- [Excerpt]:
▼
Friction and normal force on an incline

In summary, the conversation discusses two slopes, A and B, with different inclines but the same vertical height. Using the work energy theorem, it is determined that the work done against friction and initial kinetic energy are equal to the gain in gravitational potential energy in both slopes. However, it is also noted that the distance covered by a body sliding down slope A is less than slope B, resulting in a larger work done against friction in B. This leads to the conclusion that the body in A will have more kinetic energy at the end of the slope. The conversation also addresses the difference in normal force between the two slopes due to the different angles of inclination. Ultimately, the importance of specifying all conditions in a problem is emphasized.
  • #1
sgstudent
739
3
I have an incline A that is very steep reaching a vertical height of h and another one B which is less steep with the same vertical height. So using the work energy theorem: in A, KE+work done against friction=mgh so the work done against friction and initial KE is equal to the gain in gravitational potential energy. In B, KE+work done against friction=mgh also. So again the work done against friction and intial KE is equal to the increase in mgh.

So from this we can say that the work done against friction is equal to each other as in both cases the initial KE is the same as each other. (KE+work done=KE+work done). But in A, the distance is lesser than in B. Since work done=forceXdistance so the friction in A is greater than in B?
▲
Using the summary in the thread about friction and normal force on an incline, explain in one or two sentences why the body in A will have more kinetic energy at the end of the slope.

- [Entries supplied]:
▼
* MnFe3N4 (space group Pc): M11-L (remark: doubtful: the average over energy may be far from the value at the Fermi level itself, and can even change the other way) mean density of states in a window of roughly ±0.4 eV centred on E_F 0.482 states/eV per atom
* copper aluminate spinel, pressurized to 9 GPa: PBEsol mean density of states in a window of roughly ±0.4 eV centred on E_F 0.478 states/eV per atom, spin polarization P close to the Fermi level -68.39 %, max. atomic spin moment m_s 0.640 μB
* RuPd3Ir2Si3 (space group Cm): HSE12s+SOC mean density of states in a window of roughly ±0.4 eV centred on E_F 0.464 states/eV per atom
* Co2NiIr2Al5 (space group P1), chemically ordered, Cm: SOGGA11 mean density of states in a window of roughly ±0.4 eV centred on E_F 0.479 states/eV per atom, spin polarization P close to the Fermi level 3.68 %, max. atomic spin moment m_s 0.358 μB
* CuAg3V4O12 (space group Immm), (001) biaxial strain, ε = -1.5%: r2SCAN (remark: doubtful: the average over energy may be far from the value at the Fermi level itself, and can even change the other way) mean density of states in a window of roughly ±0.4 eV centred on E_F 0.320 states/eV per atom
* Cu5AuAg2In6Sn2 (space group Fmm2), (010) biaxial strain, ε = -1.2%: PBEsol (remark: doubtful) mean density of states in a window of roughly ±0.4 eV centred on E_F 0.304 states/eV per atom, E_strained − E_unstrained 2.017 meV atom⁻¹
* HgVS2 (space group Pmc21), spins ferromagnetic: LDA mean density of states in a window of roughly ±0.4 eV centred on E_F 0.611 states/eV per atom, max. atomic spin moment m_s 0.003 μB
* Ru2Co8Ni (space group C2/m): PBEsol mean density of states in a window of roughly ±0.4 eV centred on E_F 1.430 states/eV per atom, spin polarization P close to the Fermi level -22.68 %, max. atomic spin moment m_s 1.501 μB
* Ba3CaRu2O9 (space group P-3m1): SCAN mean density of states in a window of roughly ±0.4 eV centred on E_F 0.606 states/eV per atom
* Hf3NbRh12 (space group Im-3m): PBEsol mean density of states in a window of roughly ±0.4 eV centred on E_F 0.825 states/eV per atom
* HfV2Ta6C6 (space group Immm), -2.4% biaxial strain in the (010) plane: PBEsol (remark: doubtful: the average over energy may be far from the value at the Fermi level itself, and can even change the other way) mean density of states in a window of roughly ±0.4 eV centred on E_F 0.451 states/eV per atom
* Sn2WMoSe8 (space group P3m1), applied [0001]–[1-100] shear of +4.5%: r²SCAN+rVV10 mean density of states in a window of roughly ±0.4 eV centred on E_F 0.231 states/eV per atom
* Cu10Au2In3Bi (space group Pmmm): PBEsol mean density of states in a window of roughly ±0.4 eV centred on E_F 0.298 states/eV per atom
* Pd12AuSn3 (space group P4/mmm): WC mean density of states in a window of roughly ±0.4 eV centred on E_F 0.752 states/eV per atom
* Ru4Rh2NiAl7 (space group C2/m): r2SCAN mean density of states in a window of roughly ±0.4 eV centred on E_F 0.286 states/eV per atom
* Zn2SnGeAs4 (space group Ama2): r2SCAN mean density of states in a window of roughly ±0.4 eV centred on E_F 0.099 states/eV per atom
* ZrCoSi (space group Pnma): HSE06 mean density of states in a window of roughly ±0.4 eV centred on E_F 0.462 states/eV per atom
* Hf3ZrSe3Te5 (space group P3m1), pressurized to 1 GPa: vdW-DF-cx mean density of states in a window of roughly ±0.4 eV centred on E_F 0.250 states/eV per atom
* As2WTe3 (space group P-3m1), lattice parameters set to As2SbTe3 values: MS0 mean density of states in a window of roughly ±0.4 eV centred on E_F 0.649 states/eV per atom
* Ni9AuPb2 (space group P4/mmm): PBEsol mean density of states in a window of roughly ±0.4 eV centred on E_F 1.293 states/eV per atom, spin polarization P close to the Fermi level -24.30 %, max. atomic spin moment m_s 0.411 μB
* Y2Co2O5 (space group P4_2/m): PBEsol+SOC mean density of states in a window of roughly ±0.4 eV centred on E_F 0.510 states/eV per atom, max. atomic spin moment m_s 0.916 μB, highest atom-resolved orbital moment m_L in absolute value 0.090 μB
* IrIn2 (space group Fddd): BEEF-vdW mean density of states in a window of roughly ±0.4 eV centred on E_F 0.528 states/eV per atom
* PuRuB4 (space group Cmmm), +3% uniaxial strain along [010]: HSE06 (remark: not the ground state) mean density of states in a window of roughly ±0.4 eV centred on E_F 0.126 states/eV per atom, spin polarization P close to the Fermi level 22.84 %, max. atomic spin moment m_s 4.442 μB
* Y2Cu4Pb5 (space group I4/mmm): r²SCAN+rVV10 mean density of states in a window of roughly ±0.4 eV centred on E_F 0.447 states/eV per atom
* YSc3Pd8Cu4 (space group Immm), uniaxial [001] strain of +1.5%, laterally clamped: r2SCAN mean density of states in a window of roughly ±0.4 eV centred on E_F 0.306 states/eV per atom, E_strained − E_unstrained 2.068 meV atom⁻¹, σ (uniaxial, tension positive) 3.010 GPa
* scandium dodecaboride (space group Fm-3m): SCAN mean density of states in a window of roughly ±0.4 eV centred on E_F 0.077 states/eV per atom
* BaMn2Ge2 (space group I4/mmm), no spin: rVV10 mean density of states in a window of roughly ±0.4 eV centred on E_F 1.568 states/eV per atom
* FeIr3 (space group Pm-3m), -0.8% uniaxial strain parallel to [001]: LDA mean density of states in a window of roughly ±0.4 eV centred on E_F 1.114 states/eV per atom, max. atomic spin moment m_s 2.115 μB
* SrCa5Pt3Li3 (space group Cm), at 1 GPa: PBEsol (remark: doubtful: the average over energy may be far from the value at the Fermi level itself, and can even change the other way) mean density of states in a window of roughly ±0.4 eV centred on E_F 0.549 states/eV per atom
* TaTi3Se6Te2 (space group P-6m2): rev-vdW-DF2 mean density of states in a window of roughly ±0.4 eV centred on E_F 0.697 states/eV per atom
* Sn2WMoTe8 (space group P3m1): rev-vdW-DF2 mean density of states in a window of roughly ±0.4 eV centred on E_F 0.419 states/eV per atom
* CV2 (space group Pbcn), +2% uniaxial strain parallel to [100]: MS-B86bl mean density of states in a window of roughly ±0.4 eV centred on E_F 0.619 states/eV per atom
▲
- [Exercise solution]:
A body sliding down slope A covers less distance than one on slope B, so the work done against friction is larger in B. This leads to the conclusion that the body in A has more kinetic energy at the end.